How should we tax agricultural income? The Constitution allocates this function to state governments, which generally levy nothing on farmers, though many levy hefty rates of tax on plantations. There is a tax on land, called land revenue.
But competition between state political parties has pushed land revenue rates to very low levels, and not even these are collected in practice.
There has been some talk recently of amending the Constitution to make agricultural income a central subject. The Centre can then levy this tax, bypassing the political constraints that hamper state governments. The revenue raised can be passed on to the states, so that they gain income even while ostensibly losing tax powers.
I personally think that agricultural income tax is a logistical nightmare that is unworkable. The income tax authorities are unable to collect taxes from small businessmen and self-employed people even in cities with tax offices.
How on earth will this over-extended, unmotivated and corrupt group of officers deal with millions of tax returns from rural areas? Tax liability per head will generally be small, since even large operational holdings are typically distributed in the names of several family members, each being a separate tax entity.
Collecting small amounts of agricultural income tax from millions of farmers is administratively impossible. Besides, millions of farmers are nowhere near the nearest income tax office.
Can anybody expect them to make strenuous efforts to contact an income tax office that may be a 100 miles away?
On the other hand the country has a ready-made administration in place to collect land revenue. The Mughal Empire and British Raj both understood that taxing agricultural income was impossible, since nobody could really check a farmer’s costs and income.
Instead they levied a tax on land, which could easily be measured. They laid down draconian procedures for quick collection of land revenue, maximising the incentive to pay this tax on time. These two great empires were financed overwhelmingly by land revenue.

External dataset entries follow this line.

Learned estimates of DFT results for materials that may not exist

Calculations on monoclinic Sr4Te3O9F8 [P2_1/m, monoclinic] (at 300 K) with ML-r2SCAN meta-GGA yield a thermal diffusivity of the lattice of 0.52 mm²/s.
With ML-r2SCAN meta-GGA, we obtain for orthorhombic Ca4MgSi2N6 [Fddd, orthorhombic] a first-moment Debye temperature of 774 K.
With ML-r2SCAN meta-GGA, we obtain for hexagonal BaMg(BO3)F [P-6, hexagonal] a longitudinal piezoelectric g constant maximised over direction of 37 mV m/N.
With ML-r2SCAN meta-GGA, we obtain for tetragonal intermetallic TbCoIn5 [P4/mmm, tetragonal] a resistivity × MFP, worst axis of 28.8 ×10⁻¹⁶ Ω m².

compound & symmetry & system & method & remark & transition level ε(0/-1) measured from the VBM [eV] \\
\hline
monoclinic Sr2LaAg5S6 & C2/m & point defect K_{Sr} & ML-r2SCAN with HSE06 band edges & further charges may be stable & 0.0 \\
Sr4O(SeO3)Se2 & Pm & N on O's site & ML-r2SCAN with HSE06 band edges & further charges may be stable & 1.1 \\
YOF & R-3m & interstitial Y & ML-HSE & further charges may be stable & 6.0 \\
LaBiCu2O2Se2 & P4mm & N on Se's site & ML-r2SCAN with HSE06 band edges & further charges may be stable & 0.3 \\
monoclinic HgAlF5 & C2/c & point defect Hg_{Al} & ML-r2SCAN with HSE06 band edges & further charges may be stable & 2.6 \\
triclinic Cd3Cr9TeS15 & P1 & point defect Sb_{Cr} & ML-r2SCAN with HSE06 band edges & further charges may be stable & 1.2 \\
AgCdVO4 & Pnma & interstitial H & ML-r2SCAN with HSE06 band edges & further charges may be stable & 3.3 \\
orthorhombic CaFeO(BO3) & Ccc2 & point defect Fe_{B} & ML-r2SCAN with HSE06 band edges & further charges may be stable & 3.3 \\
orthorhombic Sr2PtO4 & Pbam & point defect N_{O} & ML-r2SCAN with HSE06 band edges & further charges may be stable & 1.9 \\
CaSiO3 & P-1 & C on O's site & ML-r2SCAN with HSE06 band edges & further charges may be stable & 3.8 \\
rhombohedral NdMgAlGeTe2 & R-3m & point defect V_{Te} & ML-HSE & further charges may be stable; 4f levels left out & 0.8 \\
AlPS4 & P-42c & Br on S's site & ML-DD-RSH-CAM & further charges may be stable & 2.8 \\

## MgZr<sub>4</sub>Co<sub>5</sub> (space group P4/mmm)
ML-r²SCAN results
energy width ΔE of the hyperbolic window: 0.000 eV

## CdPt<sub>2</sub>Rh<sub>2</sub>PdAl<sub>3</sub> (space group Amm2)
ML-r²SCAN results
energy width ΔE of the hyperbolic window: 0.000 eV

Output of a DFT surrogate for possibly hypothetical materials

K2PtSe2 [Immm], at 300 K; ML-DFT-r2SCAN; cutoff frequency for 90% of the phonon heat transport 101 cm-1
BiO9Sm3Te [P63], at 300 K; ML-DFT-r2SCAN; cutoff frequency for 90% of the phonon heat transport 150 cm-1
Cs3NbO4 [Pnma], at 300 K; ML-r2SCAN+rVV10; cutoff frequency for 90% of the phonon heat transport 118 cm-1
BaGaH4 [I422], at 300 K; ML-DFT-r2SCAN; cutoff frequency for 90% of the phonon heat transport 97 cm-1
O6P2Zn [Pbcn], at 300 K; ML-DFT-r2SCAN; cutoff frequency for 90% of the phonon heat transport 370 cm-1
CuO3Si [R3c], at 300 K; ML-r2SCAN+U; cutoff frequency for 90% of the phonon heat transport 220 cm-1
CsPPbS4 [Pnma], at 300 K; ML-r2SCAN+rVV10; cutoff frequency for 90% of the phonon heat transport 101 cm-1
O7P2V [Fdd2], at 300 K; ML-r2SCAN+U; cutoff frequency for 90% of the phonon heat transport 412 cm-1
O4Sn3 [Pbam], at 300 K; ML-DFT-r2SCAN; cutoff frequency for 90% of the phonon heat transport 182 cm-1
Li4Al3Ge3O12Br [P-43n], at 300 K; ML-DFT-r2SCAN; cutoff frequency for 90% of the phonon heat transport 106 cm-1
In2GaVO6 [R3], at 300 K; ML-r2SCAN+U; cutoff frequency for 90% of the phonon heat transport 157 cm-1
AgAsCa [P63/mmc], at 300 K; ML-DFT-r2SCAN; cutoff frequency for 90% of the phonon heat transport 142 cm-1
CuO8P2V [P21/m], at 300 K; ML-DFT-r2SCAN; cutoff frequency for 90% of the phonon heat transport 182 cm-1
O8Sr2Ti2Zr [I4/mmm], at 300 K; ML-DFT-r2SCAN; cutoff frequency for 90% of the phonon heat transport 372 cm-1
NaCa3RuO6 [R-3c], at 300 K; ML-DFT-r2SCAN; cutoff frequency for 90% of the phonon heat transport 215 cm-1
Ca2GeSe4 [I-42m], at 300 K; ML-DFT-r2SCAN; cutoff frequency for 90% of the phonon heat transport 128 cm-1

Within ML-HSE06, the lithium dysprosium selenide LiDySe2 (space group R-3m) is found to have a static ε_r of 19.
the magnesium strontium oxide MgSrO2 (space group R-3m) was studied in ML-r2SCANh, where its static ε_r equals 20.
Within ML-r2SCAN+U and HSE06, the lutetium chromium oxide LuCrO3 (space group Pnma) is found to have a static ε_r of 16.
Within ML-r²SCAN, C26H22N4O10Zn2 (space group P-1) is found to have a static ε_r of 4.4.
Within ML-B3LYP, the actinium gallium nitride AcGaN2 (space group Pmmn) is found to have a static ε_r of 38.
Within ML-r2SCAN and r2SCAN+rVV10, Be2Si2SbAs3 (space group C2) is found to have a static ε_r of 11.
the silver thallium gallium sulfide Ag2TlGaS4 (space group I-4) was studied in ML-r²SCAN, where its static ε_r equals 12.
Within ML-r2SCAN+U and HSE06, the calcium manganese fluoride CaMnF6 (space group P-1) is found to have a static ε_r of 5.9.
the gallium aluminum sulfide GaAlS3 (space group C2/m) was studied in ML-HSE06, where its static ε_r equals 9.
Ca2 Ge3 S8 (space group R-3m) was studied in ML-r²SCAN, where its static ε_r equals 14.
Within ML-r2SCAN and HSE06, O10 Pd5 Sb2 (space group P-1) is found to have a static ε_r of 10.
Ag2 Mn1 Se2 Si1 Te2 (space group P1) was studied in ML-r2SCAN and HSE06, where its static ε_r equals 10.
Within ML-r2SCAN+U and HSE06, Br6 In1 Sb1 Tc1 (space group P42nm) is found to have a static ε_r of 16.
B2 Ga2 O7 Sr1 (space group Cmcm) was studied in ML-r²SCAN, where its static ε_r equals 9.
Within ML-r2SCAN+rVV10, Bi1 S1 Se2 Tl1 Zn1 (space group P63mc) is found to have a static ε_r of 43.
the calcium praseodymium hafnium oxide CaPr2HfO6 (space group P21/c) was studied in ML-r²SCAN, where its static ε_r equals 25.
Be3Ge2C2N6 (space group R-3m) was studied in ML-r2SCAN and HSE06, where its static ε_r equals 8.
Within ML-r2SCAN and HSE06, Ag1 Ca1 O9 Ta1 V1 (space group P-1) is found to have a static ε_r of 17.
the magnesium tantalum nitride Mg2TaN3 (space group C2/c) was studied in ML-r²SCAN, where its static ε_r equals 18.
ordered Mg0.75Zn0.25S (space group Pmn21) was studied in ML-r²SCAN, where its static ε_r equals 7.
Within ML-r²SCAN, the actinium thulium protactinium oxide AcTm3Pa4O16 (space group I41/amd) is found to have a static ε_r of 24.
the gadolinium sulfide Gd2S3 (space group Ia-3) was studied in ML-r²SCAN, where its static ε_r equals 13.
MnGaAlS4 (space group I-4) was studied in ML-r2SCAN, with HSE06's ε∞, where its static ε_r equals 8.
the calcium phosphide Ca3P2 (space group I-42d) was studied in ML-r2SCAN+rVV10, where its static ε_r equals 16.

# Learned estimates of DFT results for real and hypothetical materials (not simulated directly)

Compound  Functional  Electron Schottky barrier [eV]
Au (001)–orthorhombic perovskite-structured CaTiO₃ (001) interface  ML-r2SCAN+rVV10 with HSE06 band edges  0.78
Tl (0001)–Zr-terminated orthorhombic perovskite-structured CaZrO₃ (010) interface  ML-r2SCAN+rVV10 with HSE06 band edges  1.99
Sr(111) on BaO-ended BaZrO3(001) (cubic perovskite structure)  ML-r2SCAN+rVV10 with HSE06 band edges  0.34
Ru(0001) on V2O5(001) (shcherbinaite structure)  ML-r2SCAN+rVV10 with HSE06 band edges  0.48
Pt3Sn(111) on Hf-ended SrHfO3(101) (orthorhombic perovskite structure)  ML-r2SCAN+rVV10 with HSE06 band edges  3.24
W(110) on SrO-ended SrTiO3(001) (cubic perovskite structure)  ML-r2SCAN+rVV10 with HSE06 band edges  0.05
Pb (001)–rhombohedral oxyfluoride-structured YOF (0001) interface  ML-r2SCAN+rVV10 with HSE06 band edges  2.85
Ag (111)–wurtzite-structured AlN (112̄0) interface  ML-r2SCAN+rVV10 with HSE06 band edges  3.01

ML estimates

With ML-r2SCAN+rVV10, we obtain for K4BaV2S8 (P21) an electron band mass of 4.3 m₀.

Calculations on PbZrO3 (Cm) with ML-DFT-r2SCAN yield an electron band mass of 0.42 m₀.

Calculations on triclinic C24H24MnP2O8 (#2) with ML-r2SCAN+rVV10 yield an electron band mass of 6.3 m₀.

Calculations on trigonal K14Cd2O9 (#147) with ML-DFT-r2SCAN yield an electron band mass of 0.46 m₀.

Calculations on orthorhombic K2BiO3 (#65) with ML-r2SCAN+U yield an electron band mass of 0.73 m₀.

Calculations on monoclinic Sr2OS (#8) with ML-DFT-r2SCAN yield an electron band mass of 0.48 m₀.

Calculations on triclinic Cu2CoMn3(TaO4)6 (#1) with ML-r2SCAN+U yield an electron band mass of 6.8 m₀.

With ML-DFT-r2SCAN, we obtain for Ba2SiO3Br2 (I4/m) an electron band mass of 0.44 m₀.

Calculations on CaCuScSe3 (P21/m) with ML-DFT-r2SCAN yield an electron band mass of 0.54 m₀.

Calculations on orthorhombic GeSeCl2 (#52) with ML-r2SCAN+rVV10 yield an electron band mass of 0.77 m₀.

With ML-DFT-r2SCAN, we obtain for triclinic Sr3Ga3N5 (#2) an electron band mass of 0.249 m₀.

With ML-r2SCAN+U, we obtain for trigonal BaHf4P4O20 (#156) an electron band mass of 5.6 m₀.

Estimates, from a fitted model

Columns: ML-estimated band gap [electronvolts]; ML-estimated thermal conductivity λ [W/(m K)]; ML-estimated Debye temperature Θ_D [K]
LiPBeS4: 3.6, 3.75, 340
Si0.046Ge0.945Sn0.0085Ga0.0005: 0.71, 11.2, 360
ordered CuI0.5Cl0.5: 3.0, 0.77, 170
CaZn0.92Ni0.08F4 (I41/a): 8.0, 2.40, 330
PbYO2Br: 3.5, 1.58, 220
LiBiSe2: 0.21, 0.81, 200
CsZn4In5Se12: 2.0, 1.24, 190
Ba3Ga1.7In0.3Ge4O14 (P321): 4.5, 1.90, 380
AuH3OCl: 3.8, 0.94, 170
Cd0.96Zn0.04Te (F-43m, No. 216): 1.5, 3.37, 160
Sr4Zn3RuS3O6: 1.4, 2.19, 340
LaVW3O13: 3.0, 1.73, 320
C3H15As9Se: 2.4, 1.86, 200
Li0.1Ni0.9O: 3.8, 12.7, 600
NaSr2Ta3O10: 3.9, 1.75, 420
KHo2AgS4: 2.4, 1.56, 250
Sr3B7BrO13 (F-43c, No. 219): 6.5, 2.71, 480
GaAs0.74P0.26: 1.7, 14.0, 360
BaPr2FeO5: 1.8, 1.73, 350
RbCeSe3: 1.6, 1.08, 180
Ba0.9Cd0.1Se3 (P-42_1m, No. 113): 1.7, 0.77, 200
Mg2H3Br: 3.8, 3.62, 420
SnBiBrO2: 2.2, 1.03, 210
Ir0.67S1.92O0.08: 1.4, 8.0, 360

Surrogate-model predictions for possibly hypothetical materials.

ML-r²SCAN+rVV10 gives amorphous Ni85Ta15 oxide (remark: a learned potential made the glass) a mass density ρ_m of 6.6 g/cm³.
ML-r²SCAN+rVV10 predicts that Ba3LaBiS6 [R-3c] (at T = 300 K) has a lattice thermal conductivity κ_pure of isotopically pure material of 1.4 W/mK.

So, when any state government today complains that it lacks tax capacity, just laugh and point to the history books.
Given the fiscal crisis in the states, the need of the hour is to revive the tax on land which financed the great empires of the past. A huge section of the state administration from the collector to patwari and girdhavar has been created to collect land revenue. Why then is it not collected?
For political reasons. The values we hold today are very different from those of past empires. Today we hold that empires that taxed peasants heavily were exploiting them.
During our independence movement, our leaders accused the British Raj of impoverishing the peasantry through high land taxes, and swore to reduce these after independence.
Ironically, those leaders never imagined that land revenue would disappear while the machinery to collect it would remain intact.
The biggest landowners paid the most land revenue. Now, after Independence, larger farmers came to dominate or play a crucial role in state politics.
This powerful farm lobby was able to ensure state subsidies for water, power and credit. Naturally the lobby was able to ensure cuts in land revenue rates, and not pay it at all in practice.
Besides, after Independence it became politically difficult to seize the land of defaulters, who would offer physical resistance and create a law and order situation.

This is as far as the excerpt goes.